🤖 AI Summary
This work addresses the lack of systematic evaluation of educational efficacy in existing video generation models, which predominantly focus on perceptual quality or general safety. The authors propose EduVideoBench—the first benchmark for evaluating educational video generation grounded in the Knowledge-Skills-Attitudes (KSA) framework from educational theory. By integrating KSA into generative model assessment, they establish a multidimensional, structured evaluation system for instructional appropriateness and educational safety. Through expert review and qualitative analysis, five state-of-the-art models are systematically assessed, revealing significant deficiencies in knowledge accuracy, skill demonstration, and attitudinal appropriateness. The findings indicate that misalignment in any single KSA dimension can render the generated content educationally ineffective, underscoring a substantial gap between current models and practical classroom deployment.
📝 Abstract
Video generation models (VGMs) are rapidly entering classrooms, yet existing benchmarks evaluate only perceptual quality, intrinsic faithfulness, generic safety, or video as a reasoning medium, and none assesses whether the outputs are educationally valid. In this work, we present EduVideoBench, the first balanced benchmark in the education domain, grounded in the Knowledge-Skills-Attitude (KSA) framework so that pedagogical adequacy and educational safety are evaluated jointly rather than as ad-hoc quality dimensions.

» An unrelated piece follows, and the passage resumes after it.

{"compound": "PtCu", "space_group": "P6̄m2", "method": "r²SCAN", "phonon resistivity ρph perpendicular to c at T = 300 K [μΩ cm]": 3.537, "300 K lattice-scattering resistivity along c [μΩ cm]": 7.558, "electron-phonon coupling constant λ": 0.190, "mean free path of electrons at 300 K [nm]": 19.93}
{"compound": "rock-salt YSe", "space_group": "Fm-3m", "system": "+2% biaxial strain in the (001) plane", "method": "PBEsol", "remark": "doubtful", "phonon resistivity ρph perpendicular to c at T = 300 K [μΩ cm]": 47.34, "300 K lattice-scattering resistivity along c [μΩ cm]": 32.59, "electron-phonon coupling constant λ": 1.047, "mean free path of electrons at 300 K [nm]": 2.804}
{"compound": "hcp Os", "system": "-0.8% biaxial strain in the (0001) plane", "method": "PBEsol", "phonon resistivity ρph perpendicular to c at T = 300 K [μΩ cm]": 7.316, "300 K lattice-scattering resistivity along c [μΩ cm]": 5.269, "electron-phonon coupling constant λ": 0.402, "mean free path of electrons at 300 K [nm]": 9.156, "measured": "unstrained Os (P63/mmc): electron–phonon coupling constant 0.39 (by McMillan's formula); unstrained Os (hexagonal, P63/mmc): resistivity 9.5 μΩ cm (298 K), resistivity 9.52 μΩ cm"}
{"compound": "LaIr₃B₂", "space_group": "P6/mmm", "method": "PBEsol", "remark": "doubtful", "phonon resistivity ρph perpendicular to c at T = 300 K [μΩ cm]": 61.59, "electron-phonon coupling constant λ": 0.840, "mean free path of electrons at 300 K [nm]": 5.272}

Across five frontier VGMs, our results show substantial room for improvement across knowledge, skills, and attitude before they are classroom-ready. We complement this with a qualitative analysis of expert comments, finding that educational validity is multi-component, where a single misaligned element such as pacing, legibility, or notation can invalidate an otherwise correct video. We hope EduVideoBench will guide the development of VGMs that are pedagogically grounded and safe for the classroom.